Japan is clearly not, Russia is not, Canada is not and Australia appears
unlikely."
His words
were the broadest hint yet by one of the most influential figures at the talks
that the negotiations may stall unless the Kyoto protocol is dropped.
Behind
the scenes, many experts are advising that arguments over the future of the
protocol are likely to be fruitless. Sir David King, the British government's
former chief scientific advisor, told the Guardian recently that the protocol should be dropped, as it was only an
impediment to reaching a new international agreement on averting global
warming.
The
future of the protocol is a key question at the United
Nations climate negotiations, because most big developing countries
have stipulated that the 1997 treaty must be continued as a condition of any
future climate change agreement.
Those
developing countries are furious that rich countries are thinking of dumping
the hard-fought protocol, which they insist must be the foundation of any
future agreement.
Disagreement
between developed and developing countries on whether to ditch the protocol was
one of the biggest reasons why the Copenhagen climate summit in 2009 failed to
reach a clear conclusion.
The US
does not take part in Kyoto protocol discussions, because it has never ratified
the treaty and the current administration has followed its predecessor in
vowing not to do so.
However,
as the chief climate change negotiator for the world's biggest economy, Stern's
views carry enormous weight in the debate on possible future international
measures.
"The
Kyoto protocol is one of the toughest if not the toughest part of the
negotiations," Stern admitted. "The US is not part [of those
discussions] but what happens to [the protocol] is relevant to whether there
will be understandings on future regimes [and these] are still controversial
and difficult subjects."
He said
that the US had participated, in recent days, in international
"conversations about future regimes" on controlling greenhouse gas
emissions, and the question of whether there should be a single global regime
on cutting emissions or one that could run concurrently with a continuation of
the Kyoto protocol. Other issues discussed included whether any future regime
should be legally binding.
However,
Stern said there had been no discussions on trying to find a way forward among
a smaller number of countries, outside the UN process. Some countries have
privately criticised the UN process for the unwieldy and bureaucratic nature of
its negotiations.
Stern
warned that the US would not countenance a new climate regime that contained
"escape hatches" for some countries, and hinted that countries now
labelled as "developing" should be drawn into taking on obligations
on emissions.
"It
could not be on the basis of categories of countries that were articulated in
1992 [when the parent treaty to the Kyoto protocol was signed]," he said.

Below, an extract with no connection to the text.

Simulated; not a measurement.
{"series": "Cu(111) | about 3 O atoms per nm² | another conductor", "what_changes": "that conductor, and with it the match of the lattices", "about": "These values are gathered from the members' own records, and the series may have further members that aren't given here. A pair of members is compared in the methods that have both. The methods disagree on it if two put it in opposite orders, each by more than any stated margin, and it's otherwise too close to tell if one is within that margin. Signs are counted likewise. A percentage is null where the mean size is within the margin. Agreement between methods doesn't show that they're right.", "quantities": [{"quantity": "the specific resistance at 300 K, in fΩ m²", "methods_and_checks": [{"for": ["Cu(111)", "Mo(110)", "Ru(0001)", "W(110)"], "about": "Landauer transmission at zero bias between perfect leads, by plane-wave DFT, with every method on one structure. The value is 1/G − (1/G₁ + 1/G₂)/2, where G₁ and G₂ are the ballistic conductances of the two leads alone. A join with foreign atoms is in the lowest form that was found with the conductors' faces free to rearrange, and not as a process would leave it. Leads of one conductor are aligned or twinned, so their clean join has no ordinary grain boundary and little or no resistance, whereas two conductors' has its own. Its values can differ twofold between nearly tied forms, or between repeats. This method missed its lab check. On sharp joins of 27 pairs of elemental metals, the main method differed from the resistances measured in cold, mostly sputtered multilayers by a factor of 1.8 on average, with 16 too high, and several off by over threefold. A magnet counted by a quarter of the sum of its two spins' resistances. Without the 4 pairs that mix most in those samples the mean factor was 1.6. Where two pairs' measurements differ by over 75%, it ordered them rightly 83% of the time. Through a layer of h-BN it was many orders of magnitude under the one measurement, whose transferred sheet may not have been in clean contact. We found no usable measurement for a conducting liner, a residue or a compound's join."}, {"for": ["Co(0001)"], "about": "Landauer transmission at zero bias between perfect leads, by plane-wave DFT, with every method on one structure. The value is 1/G − (1/G₁ + 1/G₂)/2, where G₁ and G₂ are the ballistic conductances of the two leads alone. In a magnet each spin's resistance is found alone, and the two are combined in parallel. A join with foreign atoms is in the lowest form that was found with the conductors' faces free to rearrange, and not as a process would leave it. Leads of one conductor are aligned or twinned, so their clean join has no ordinary grain boundary and little or no resistance, whereas two conductors' has its own. Its values can differ twofold between nearly tied forms, or between repeats. This method missed its lab check. On sharp joins of 27 pairs of elemental metals, the main method differed from the resistances measured in cold, mostly sputtered multilayers by a factor of 1.8 on average, with 16 too high, and several off by over threefold. A magnet counted by a quarter of the sum of its two spins' resistances. Without the 4 pairs that mix most in those samples the mean factor was 1.6. Where two pairs' measurements differ by over 75%, it ordered them rightly 83% of the time. Through a layer of h-BN it was many orders of magnitude under the one measurement, whose transferred sheet may not have been in clean contact. We found no usable measurement for a conducting liner, a residue or a compound's join."}], "members": [{"member": "Cu(111)", "note": "It has 3.0 per nm². From the bottom up, the repeat's layers of atoms around the O are 12 Cu / 12 Cu / 1 O / 11 Cu / 1 O / 12 Cu / 12 Cu, with 2.1, 1.2, 0.9, 0.7, 1.4 and 2.1 Å between their mean heights. The plane there that the fewest bonds between the leads' atoms cross has 87% as many as in the lower crystal, counting a bond as fading from 2.6 to 2.91 Å. Other forms, in r²SCAN: 0.321 (0.00 J/m² higher) and 0.407 (0.01 J/m² higher).", "r²SCAN": 0.345, "PBEsol": 0.337, "LAK": 0.352}, {"member": "Co(0001)"}, {"member": "Mo(110)", "note": "It has 2.6 per nm². 11:14 cells of Mo:Cu, with their closest rows 4° apart and strains of up to 1.7%. From the bottom up, the repeat's layers of atoms around the O are 11 Mo / 10 Mo + 2 O / 14 Cu, with 2.2 and 2.3 Å between their mean heights. The plane there that the fewest bonds between the leads' atoms cross has 93% as many as in the lower crystal, counting a bond as fading from 2.77 to 3.09 Å. Other forms, in r²SCAN: 1.14 (0.07 J/m² higher) and 1.07 (0.07 J/m² higher).", "r²SCAN": 1.19, "PBEsol": 1.15, "LAK": 1.27}, {"member": "Ru(0001)", "note": "It has 2.7 per nm². 13:12 cells of Cu:Ru, with their closest rows 16° apart and strains of up to 1.4%. From the bottom up, the repeat's layers of atoms around the O are 13 Cu / 13 Cu / 1 O / 11 Cu / 1 O / 12 Ru / 12 Ru, with 2.1, 1.1, 1.1, 1.0, 1.2 and 2.1 Å between their mean heights. The plane there that the fewest bonds between the leads' atoms cross has 71% as many as in the lower crystal, counting a bond as fading from 2.72 to 3.04 Å. Other forms, in r²SCAN: 0.959 (0.02 J/m² higher) and 0.849 (0.03 J/m² higher).", "r²SCAN": 0.961, "PBEsol": 0.957, "LAK": 0.965}, {"member": "W(110)", "note": "It has 3.0 per nm². 14:18 cells of W:Cu, with their closest rows 6° apart and strains of up to 1.3%. From the bottom up, the repeat's layers of atoms around the O are 14 W / 14 W / 3 O / 13 Cu / 18 Cu, with 2.2, 1.2, 0.9 and 2.0 Å between their mean heights. The plane there that the fewest bonds between the leads' atoms cross has 107% as many as in the lower crystal, counting a bond as fading from 2.82 to 3.15 Å. Other forms, in r²SCAN: 1.75 (0.01 J/m² higher) and 1.73 (0.02 J/m² higher).", "r²SCAN": 1.73, "PBEsol": 1.59, "LAK": 1.99, "PBEsol+SOC": 1.82}]}, {"quantity": "the least work of separation that was found, with the foreign atoms free to take either face, in J/m²", "methods_and_checks": ["Plane-wave DFT, at 0 K, with the other methods as single points. A join with foreign atoms is in the lowest form that was found with the conductors' faces free to rearrange, and not as a process would leave it. Leads of one conductor are aligned or twinned, so their clean join has no ordinary grain boundary and little or no resistance, whereas two conductors' has its own. Its values can differ twofold between nearly tied forms, or between repeats. The work of separation is the least that was found for a cut at the join, with the foreign atoms free to take any place on either face, so a fast crack may need more. The leads' atoms only relax after each such move, though that can rebuild a face. None comes from or goes to the bulk on parting, so the faces keep any vacancies of the join. Works of adhesion missed our lab check, on 12 similar pairs, nearly all with Cu. Clean cells at 0 K differed from the measurements, most of which were made hot, by 99% of their size on average (10 too high)."], "members": [{"member": "Cu(111)", "note": "It has 3.0 per nm². From the bottom up, the repeat's layers of atoms around the O are 12 Cu / 12 Cu / 1 O / 11 Cu / 1 O / 12 Cu / 12 Cu, with 2.1, 1.2, 0.9, 0.7, 1.4 and 2.1 Å between their mean heights. The plane there that the fewest bonds between the leads' atoms cross has 87% as many as in the lower crystal, counting a bond as fading from 2.6 to 2.91 Å.", "r²SCAN": 2.54, "PBEsol": 2.65, "RPBE": 1.66}, {"member": "Co(0001)"}, {"member": "Mo(110)", "note": "It has 2.6 per nm². 11:14 cells of Mo:Cu, with their closest rows 4° apart and strains of up to 1.7%. From the bottom up, the repeat's layers of atoms around the O are 11 Mo / 10 Mo + 2 O / 14 Cu, with 2.2 and 2.3 Å between their mean heights. The plane there that the fewest bonds between the leads' atoms cross has 93% as many as in the lower crystal, counting a bond as fading from 2.77 to 3.09 Å. On parting, 1 Cu + 1 Mo of the leads moved by over 1 Å (up to 2.8), and the work includes whatever that rebuilding gains.", "r²SCAN": 2.79, "PBEsol": 3.03, "RPBE": 2.07}, {"member": "Ru(0001)", "note": "It has 2.7 per nm². 13:12 cells of Cu:Ru, with their closest rows 16° apart and strains of up to 1.4%. From the bottom up, the repeat's layers of atoms around the O are 13 Cu / 13 Cu / 1 O / 11 Cu / 1 O / 12 Ru / 12 Ru, with 2.1, 1.1, 1.1, 1.0, 1.2 and 2.1 Å between their mean heights. The plane there that the fewest bonds between the leads' atoms cross has 71% as many as in the lower crystal, counting a bond as fading from 2.72 to 3.04 Å.", "r²SCAN": 2.53, "PBEsol": 2.65, "RPBE": 1.69}, {"member": "W(110)", "note": "It has 3.0 per nm². 14:18 cells of W:Cu, with their closest rows 6° apart and strains of up to 1.3%. From the bottom up, the repeat's layers of atoms around the O are 14 W / 14 W / 3 O / 13 Cu / 18 Cu, with 2.2, 1.2, 0.9 and 2.0 Å between their mean heights. The plane there that the fewest bonds between the leads' atoms cross has 107% as many as in the lower crystal, counting a bond as fading from 2.82 to 3.15 Å.", "r²SCAN": 2.67, "PBEsol": 2.76, "RPBE": 1.84}]}]}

In that parent treaty, the UN Framework Convention on Climate Change, to
which the US is a signatory, economies such as China, India and Brazil were judged to be developed and thus escaped
obligations to cut their emissions.
However,
the rapid growth of these economies in the past two decades has changed the
international scene, in the US view.
Stern's
words were an indication that big emerging economies such as China – the
world's second biggest economy by output – must take on legally binding
obligations if the US were also to consider doing so.
At the
negotiations in Copenhagen and last year in Cancun, China, India and a few
other big emerging economies agreed to curbs on the future growth of their
emissions but fell short of pledging absolute reductions, and the resulting
agreements do not have the legal status of a fully articulated treaty like the
Kyoto protocol.
Stern
insisted that he was "not pessimistic" about the prospect of
important progress being made at Durban towards a new international agreement
on climate.
No one
expects that any significant new agreement will be signed this year. There will
be another, bigger conference at the end of next year in Rio de Janeiro.